Let $J=\langle x,y\rangle$ and $I=J^3=J\cdot J\cdot J$ in $\mathbb{Q}[x,y]$.
1.1 The set of all monomials in $x, y$ is a basis of $\mathbb{Q}[x,y]$ as $\mathbb{Q}$-vector space. In particular, $x^2$ and $x^3$ are linearly independent in the $\mathbb{Q}$-vector space $\mathbb{Q}[x,y]$. Explain why $x^2 + I$ and $x^3 + I$ are linearly dependent in the $\mathbb{Q}$-vector space $\mathbb{Q}[x,y]/I$.
1.2 Find $\sqrt{I}$ and $\dim_{\mathbb{Q}}(\mathbb{Q}[x,y]/\sqrt{I})$ and $V(\sqrt{I})\subset \mathbb{Q^2}$ by hand.

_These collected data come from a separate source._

DFT results

We ran harmonic transition-state theory on optB88-vdW//rev-vdW-DF2 on the elementary step Si(CH3)2* + * → SiCH3* + CH3* on W(110) (remark: the same calculation in rev-vdW-DF2 missed its lab check on barriers) and found that its log10 of the forward rate coefficient in s⁻¹ at 200 °C is 11.1, its log10 of the forward rate coefficient in s⁻¹ at 300 °C is 11.4, its log10 of the forward rate coefficient in s⁻¹ at 400 °C is 11.6 and its common logarithm of the rate constant of the back reaction in s⁻¹ per site, at 300 °C and unit coverages is 2.9.
We ran r²SCAN+rVV10 on one NH3 molecule in amorphous SiO2 (at one cell's lowest site, centred 2.29 Å from the nearest atom of the undisturbed glass, closest contact H to O 1.88 Å, at rest) (remark: a learned potential made the glass) and found that its harmonic wavenumber ν̃ of the highest-frequency guest mode in a rigid glass matrix is 3540 cm^-1, its 2nd highest guest harmonic frequency in the frozen-host approximation is 3500 cm^-1, its 3rd highest harmonic vibrational wavenumber of the guest in the rigid glass is 3400 cm^-1, its ω_harm of the guest (4th highest mode, fixed host) is 1650 cm^-1, its ω_harm of the guest (5th highest mode, fixed host) is 1620 cm^-1 and its ω_harm of the guest (6th highest mode, fixed host) is 1310 cm^-1.
We ran HISS on a-InGaZnO (In:Ga:Zn = 1:3:2) with one O atom replaced by N (original local environment of the O site: 2 Ga at 1.84 and 2.01 Å, 2 Zn at 1.98 and 2.16 Å) (remark: a learned potential made the glass; not checked against measurements, and a related check on crystals missed; a single hole may be bound too weakly; one site in one model) and found that its trap depth Ec − Et (0/+) is 1.08 eV, its trap depth Ec − Et (−/0) is 1.70 eV, its trap level Et − Ev (0/+) is 2.75 eV and its trap level Et − Ev (−/0) is 2.13 eV.
When the reaction Ni* + 2 Cl* + 2 CH4(g) → Ni(CH3)2(g) + 2 HCl(g) at the added Ni atom (originally bonded to 4 Cl) on NiCl2(10-14) slab with one more NiCl2 unit (1.44 nm² supercell) is calculated with r²SCAN+rVV10 (remark: this method missed its lab check on which materials etch; another spin state is close in energy), the overall reaction energy per atom removed is 5.12 eV.
When the gas-phase reaction BH2Me → BHMe + H is calculated with r²SCAN-D4//PBE0-D3(BJ) (remark: not checked against measurements), the BDE at 298 K is 415.0 kJ mol⁻¹.
When a C atom (bonded to 3 H and C) of intact adsorbed Si(nPr)Cl3 on bare Mo(110) surface (areal coverage of 0.89 per square nanometer) is calculated with RPBE ΔSCF on r²SCAN+rVV10 geometries (remark: not checked against measurements; at best metastable, as a reacted form is lower), the core-level C 1s binding-energy shift (relative to C bonded to 3 H and C in gaseous Si(nPr)Cl3, after adding the adsorbate-free surface's work function) is -1.41 eV.
When the etch step HCl(g) → Cl (on 1 Ti) + H (on 1 N) (HCl splitting its H-Cl bond, starting over Ti and N) on adsorbate-free TiN(100) (1.16 nm² supercell) is calculated with rev-vdW-DF2//r²SCAN+rVV10 (remark: not checked against measurements), the energy change from the separated reactants to the product is -1.20 eV.
We ran PBEsol on r²SCAN+rVV10 geometries on an unsupported 4-cation-layer slab model of the rutile (P42/mnm) SnO2 (100) surface (clean surface) (remark: not checked against measurements) and found that its γ_surf (mean of both faces) is 1.3 J/m2, its total energy minus that of the bulk rutile (P42/mnm) phase is 602.1 meV per cation and its absolute electrostatic potential energy difference between the vacuum regions on either side of the slab is 0.00 eV.
When the reaction O-[C3H9Si]* + HfCl4 → O-HfCl3* + [C3H9Si]Cl at a full inhibitor layer of (dimethylamino)trimethylsilane (bound by SiMe3(NMe2) + H* → SiC3H9* + C2H7N; 3.4 per nm²) on amorphous InGaZnO4 surface bearing 6.9 OH groups per nm² (at a gas pressure of 10 Pa, in a 1.16 nm² simulation cell) is calculated with transition-state theory on r²SCAN+rVV10 (remark: not checked against measurements; one patch of a glass that a learned potential made; the slab has a lower form; with estimated vibrations), the log10 of the attempt frequency for reaction from the adsorbed state in s⁻¹ at 250 °C is 10.6 and the log10 of the first-order rate constant for reaction of the adsorbed species, in s⁻¹, at 250 °C is -6.8.
When the gas-phase reaction AlMe2Cl(NHMe2) → AlMe2Cl + HNMe2 is calculated with a collision-limit estimate on ωB97M(2)//PBE0-D3(BJ) (remark: not checked against measurements), the log10 of an upper bound on the high-pressure rate constant in s⁻¹ at 200 °C is 4.0, the log10 of an upper bound on the high-pressure rate constant in s⁻¹ at 300 °C is 6.5 and the log10 of an upper bound on the high-pressure rate constant in s⁻¹ at 400 °C is 8.3.
We ran HSE06 on a vacancy on the gallium sublattice in monoclinic gallium oxide (charge 0, spin 1/2, on the Ga site with 4 O at a mean 1.84 Å, about C1 symmetry, nucleus: Ga with 6 O at 1.92 to 2.20 Å, 2.2 Å from the atom with the most spin) (remark: this charge is never the stable one; the isotropic part lacks core polarization) and found that its gallium-69 contact hyperfine constant is -18.0 MHz and its anisotropic part (A∥ − a_iso)/2 of the ⁶⁹Ga hyperfine interaction is 0.65 MHz.
When a Zn atom (bonded to 4 O at 1.90 to 2.02 Å) in amorphous In-Zn oxide (In:Zn = 1:5) (defect-free, quenched sample 2) is calculated with HSE06 on r²SCAN geometries (remark: such values missed their lab check; a learned potential made the glass), the ⁶⁷Zn C_Q is 19.8 MHz.
When a vacancy on the carbon sublattice complexed with substitutional arsenic on the silicon site in 4H-silicon carbide (4H polytype, charge +1, on the C site with 4 Si at 1.88 to 1.90 Å and the Si site with 4 C at 1.89 to 1.90 Å, atom: As with 3 C at 1.97 Å, part of the defect) is calculated with r2SCAN (remark: the vacancy's electrons may be shared out unevenly), the QTAIM atomic charge of As in the ground state is 0.70 e.
We ran r²SCAN on HSE06 geometries on fluorine at an interstitial site complexed with substitutional phosphorus on the nitrogen site in gallium nitride (GaN) (charge 0, spin 1/2, about Cs symmetry, nucleus: Ga with 3 N at 1.92 to 1.95 Å, 1 F at 2.11 Å and 1 P at 2.35 Å, 2.35 Å from the atom with the most spin) (remark: this charge is never the stable one; the isotropic part lacks core polarization; in a test radical the isotropic part was over 25% off the all-electron value) and found that its gallium-69 contact hyperfine constant is 10.6 MHz and its anisotropic part (A∥ − a_iso)/2 of the ⁶⁹Ga hyperfine interaction is 20.2 MHz.
We ran r2SCAN on a carbon vacancy in diamond (carbon) (total magnetic moment 1 μB for q = +1 and 0 μB for q = 0) (remark: the spin is unsure; may be a broken-symmetry spin state; such values missed their lab check) and found that its FWHM at 0 K of the luminescence from electron capture by a centre of charge +1 is 0.23 eV.
When a 4-atom Pd cluster on monolayer WSe2 (unreacted with the surface) is calculated with rev-vdW-DF2 (remark: the same calculation in r2SCAN+rVV10 missed its lab check), the energy of the heaped or upright form less the flat-lying form is -0.24 eV.
When oxygen at an interstitial site complexed with nitrogen at an interstitial site in silicon (Si) (charge 0, spin 1/2, about Cs symmetry, nucleus: O with 2 Si at 1.64 to 1.66 Å, part of the defect, 2.87 Å from the atom with the most spin) is calculated with HSE06 (remark: this charge is never the stable one), the smallest-magnitude principal value of the ¹⁷O hyperfine tensor is -13.2 MHz, the ¹⁷O principal hyperfine coupling constant (middle by magnitude) is -13.4 MHz, the ¹⁷O A-tensor eigenvalue of largest magnitude is -14.2 MHz and the core-polarization contribution to the ¹⁷O isotropic hyperfine coupling constant is -0.12 MHz.
When substitutional arsenic on the nitrogen site in aluminum nitride (AlN) (neutral defect, directionally averaged) is calculated with PBEsol (partly with r²SCAN force constants) + T-matrix and Boltzmann transport (remark: the same calculation in r2SCAN missed its lab check), the κL at 300 K with 1 × 10¹⁷ defects/cm³ is 311 W m⁻¹ K⁻¹, the lattice thermal conductivity (LTC) with 1 × 10^18 defects/cm^3 at T = 300 K is 298 W m⁻¹ K⁻¹, the lattice thermal conductivity κl (300 K, 1e19 defects/cm³) is 239 W m⁻¹ K⁻¹, the lattice heat conductivity for 1 × 10²⁰ defects per cubic centimetre at 300 K is 120 W m⁻¹ K⁻¹ and the phonon thermal conductivity at 300 K and a defect density of 1 × 10²¹ cm⁻³ is 38.1 W m⁻¹ K⁻¹.
When an isolated ZrO2(111) slab of 4 cation planes built from the cubic P-43m phase (pristine surface, fixed symmetry) is calculated with r²SCAN on r²SCAN+rVV10 geometries (remark: not checked against measurements; keeps its phase only while its symmetry is held), the γ_surf (mean of both faces) is 1.2 J/m2, the E − E(bulk monoclinic P21/c) is 521.4 meV per cation and the absolute electrostatic potential energy difference between the vacuum regions on either side of the slab is 0.06 eV.
When HfO2:B (6.25 cat%) in the monoclinic P21/c phase with compensating V_O on 1.56% of sites (cell and ions relaxed to zero stress, single Hf30B2O63 SQS cell) is calculated with LDA (remark: not checked against measurements), the calculated VBM–CBM gap (counting any defect levels) is 4.0 eV.
When the gas-phase reaction BCl2(NHEt) → BCl2 + NHEt is calculated with a collision-limit estimate on ωB97M(2)//PBE0-D3(BJ) (remark: not checked against measurements), the log10 of an upper bound on the high-pressure rate constant in s⁻¹ at 200 °C is -41.8, the log10 of an upper bound on the high-pressure rate constant in s⁻¹ at 300 °C is -31.1 and the log10 of an upper bound on the high-pressure rate constant in s⁻¹ at 400 °C is -23.6.
We ran r²SCAN+rVV10//rev-vdW-DF2 on the reaction Ru(dmbd)(CO)3* → Ru(CO)3* + dmbd* on Ru(0001) (dmbd: 2,3-dimethylbutadiene) (remark: the same calculation in rev-vdW-DF2 missed its lab check; the path may rise further; only an estimate, as no saddle converged) and found that its apparent activation energy relative to the gas-phase reactant is -3.06 eV.
When an H atom (of a hydroxyl; nearest O at 1.003 and 1.61 Å; its O has In at 2.10 Å (which has 6 O), Zn at 2.15 Å (5 O), In at 2.38 Å (5 O)) at an O vacancy holding two H (charge +2; as one H on metal and a hydroxyl; the missing O was bonded to 2 In and 2 Zn; nearest metals In at 2.2 Å, In at 2.6 Å, Zn at 2.7 Å, Zn at 3.0 Å and In at 3.8 Å) in In-Ga-Zn oxide (amorphous, 2:1:2 metal atomic ratio) is calculated with r2SCAN (remark: such values missed their lab check, which had only other elements; a learned potential made the glass; the structure isn't a minimum in HSE06), the ²H NMR quadrupolar coupling parameter C_Q is 0.183 MHz and the ηQ is 0.01.
When the etch step *NiF + *F → NiF2(g) (the Ni is an adatom, and takes F from the terrace) on NiAl(110) with 1.1 F per square nanometre adsorbed on its terrace (0.92 nm² supercell) is calculated with r²SCAN+rVV10 (remark: not checked against measurements), the reaction energy to the adsorbed products, before desorption is -0.10 eV and the ΔE_rxn with the product adsorbed in its lowest-energy form found is -0.40 eV.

Concerning 1.2, I was thinking:
$I = J \cdot J \cdot J = J^3$ $\Rightarrow$ $\sqrt{I} = J$, since $J^3 = I$
$\sqrt{I} = \langle x,y\rangle$, $V(\sqrt{I}) = \lbrace(0,0)\rbrace$
$\mathbb{Q}[x,y]/\sqrt{I} = \lbrace 1 \rbrace$
$\Rightarrow$ $\dim_{\mathbb{Q}}(\mathbb{Q}[x,y]/\sqrt{I}) = 1$
Does that make sense?
Concerning 1.1, I don't really have a clue, so any help or explanations would be appreciated.